Most voters spend little time gathering information about politics. They base their choice on a variety of factors, including the party label, past performance, and issue positions of candidates and parties. Many voters also consider candidates’ demographic attributes, such as their gender or race, and personal qualities, like competence or honesty. In a world where voters have little direct information about individual candidates and the challenges they will face, all of these characteristics serve as shortcuts, or cues, that suggest how candidates will perform in the future. Candidates are all too eager to provide these through their advertisements.

Politically ambitious candidates play a vital role in ensuring that elections remain competitive.
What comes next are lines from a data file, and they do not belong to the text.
DFT results

DFT (LDA) gives a (100) surface slab of Hf1 Rh1 Si1 (about 13 Å thick, with Nb for the outermost Hf) (remark: doubtful) a work function of 3.46 eV. HISS predicts that Ag5 Al3(11-20) in R3m, no. 160 (5.8 Å film) has a work function of 4.05 eV.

splitting of NbO(OH)2-ONbO(OH)2 (Nb2O5 model cluster) at the Nb–O bond by H2O2 (its O–O bond remaining unbroken) under aqueous conditions & 3 additional explicit waters, etchant concentration 1 mol/L, via initial coordination of the entering group to the metal & LC-ωPBE-D3(BJ)/SMD//B3LYP-D4 & this method missed its lab check; no saddle was found, so a constrained structure stands in for it; includes the metal's uptake of water; the metal may hold too few waters; forms with a further bridge, which can be much lower, were left out & Gibbs energy of the fourth transition state relative to the separated reactants (Nb-O breaks, 25 °C) -7.0 kJ/mol \\
aqueous cleavage of the Sn-O bond of Sn(OH)3-OSn(OH)3 (a cluster model of SnO2) by oxalic acid & 3 additional explicit waters, etchant concentration 1 mol/L, via initial coordination of the entering group to the metal & LC-ωPBE-D3(BJ)/SMD//B3LYP-D4 & this method missed its lab check; no saddle was found, so a constrained structure stands in for it; includes the metal's uptake of water; the metal may hold too few waters; forms with a further bridge, which can be much lower, were left out & Gibbs energy of the fourth transition state relative to the separated reactants (Sn-O breaks, 25 °C) -93.7 kJ/mol \\
silicon nitride wet-etch step in which water, aided by H2SO4, cleaves the Si-N bond of the model cluster Si(NHSiH3)2F-NHSiH3 in aqueous solution & reactants plus 3 explicit H2O, preformed etchant complex conc. 1 M, associative mechanism & ωB97M-V/C-PCM//B3LYP-D4 & this method missed its lab check & Gibbs energy of the fourth transition state relative to the separated reactants (2 H transfers, 25 °C) 47.4 kJ/mol; Gibbs energy of the fourth intermediate relative to the separated reactants (adduct, 25 °C) 6.4 kJ/mol; Gibbs energy of the fifth intermediate relative to the separated reactants (adduct, 25 °C) -5.4 kJ/mol; Gibbs energy of the fifth transition state relative to the separated reactants (Si-O breaks, 25 °C) 32.0 kJ/mol; Gibbs energy of the sixth intermediate relative to the separated reactants (adduct, 25 °C) 16.8 kJ/mol; Gibbs energy of the seventh intermediate relative to the separated reactants (adduct, 25 °C) -11.7 kJ/mol \\
the aqueous cleavage of the Si-O bond of SiF3-OSiH3 (a cluster model of SiO2) by H2PO4⁻ & 3 further explicit waters, etchant at 1 mol/L, associative path & PBE0-D3(BJ)/SMD//B3LYP-D4 & this method missed its lab check; in ωB97M-V/SMD it lies below a neighboring minimum, so is no barrier from that side & Gibbs energy of the fourth transition state relative to the separated reactants (H transfer, 25 °C) 2.4 kJ/mol \\
the aqueous cleavage of the Si-N bond of SiF3-NHSiH3 (a cluster model of silicon nitride) by water (helped by H3PO4) & 3 further explicit waters, etchant at 1 mol/L, associative path & DLPNO-CCSD(T)/CBS//B3LYP-D4 plus ωB97M-V/SMD solvation & this method missed its lab check; in ωB97M-V/SMD it lies below a neighboring minimum, so is no barrier from that side & Gibbs energy of the fourth transition state relative to the separated reactants (H transfer, 25 °C) -14.2 kJ/mol \\
Si–O bond cleavage in SiF3-OSi(OH)3 (a cluster model of SiO2) by HF in aqueous solution & explicit solvation by 3 further H2O, 1 mol dm⁻³ etchant, by an associative mechanism & DLPNO-CCSD(T)/CBS//B3LYP-D4 plus ωB97M-V/SMD solvation & this method missed its lab check & Gibbs energy of the fourth transition state relative to the separated reactants (Si-O breaks, 25 °C) 24.2 kJ/mol; Gibbs energy of the product complex relative to the separated reactants (25 °C) 16.6 kJ/mol \\
reaction in which HF2⁻, accompanied by NH4⁺, splits the Si–N bond of the silicon nitride model fragment SiF3-NHSiH3 in an aqueous medium & reactants plus 3 explicit H2O, preformed etchant complex conc. 1 M, associative mechanism & PBE0-D3(BJ)/SMD//B3LYP-D4 & this method missed its lab check; no saddle was found, so a constrained structure stands in for it & Gibbs energy of the fourth transition state relative to the separated reactants (Si-N breaks, 25 °C) -37.8 kJ/mol \\
Si–O bond scission by F⁻(aq) in the SiF3–OB(OH)2 cluster model of borosilicate glass & explicit solvation by 3 further H2O, 1 mol dm⁻³ etchant, by an associative mechanism & PBE0-D3(BJ)/SMD//B3LYP-D4 & this method missed its lab check & Gibbs energy of the fourth transition state relative to the separated reactants (Si-O breaks, 25 °C) -13.0 kJ/mol; Gibbs energy of the product complex relative to the separated reactants (25 °C) -39.1 kJ/mol \\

Decisions about whether to run for office reflect the influence of national partisan trends and candidates’ ability to raise enough money to mount an effective campaign. Modern congressional and presidential campaigns require vast sums of money, with much of it spent on television and radio advertising. The need for money raises the possibility that candidates will be responsive to donors rather than voters. Since the 1970s, a variety of reforms have tried to reduce the influence of money on elections. Fortunately, a wide variety of individuals, groups, and interests take part in financing campaigns and no single point of view predominates.

Review Questions

  • What are the potential problems with delegating authority to representatives in government? How do elections help reduce these risks?
  • Why did those in favor of restricting suffrage link it to property ownership? Why did the elite fear giving those without property the vote?
  • What benefits do people get from voting? Which of these benefits do they still receive if they personally do not vote?
  • What factors explain the decline in voter turnout since the 1960s? Why is this decline surprising?
  • Voting, in effect, makes voters choose between a future governed by candidate A and one governed by candidate B. Most voters can’t actually predict the future. What tools allow voters to make predictions about future performance?
  • What are the basic requirements for mounting a successful election campaign?
  • Why do so many members of Congress run unopposed? What factors make strong challengers more likely or less likely to enter the race?
  • What are the main differences between modern campaigns and those of the patronage-based party organizations of the past? Why are campaigns more expensive now?
  • Where does the money required to finance these modern campaigns come from? What are the legal limitations on campaign spending? How has the passage of bans on “soft money” changed these limitations? How is the Supreme Court’s 2010 decision in Citizens United v. Federal Election Commission changing campaign spending?
  • What are the four basic sources of congressional campaign money? How is the money spent?
  • Why do congressional incumbents who spend more money actually appear to be more likely to lose their elections?
  • What “free” means of communicating with voters are available to candidates? What must candidates do to take advantage of them?
  • Where do presidential candidates spend their advertising dollars and what causes them to choose certain states to target?
  • What major concerns are raised about the role of money in campaigns? Why barriers to meaningful campaign finance reform exist?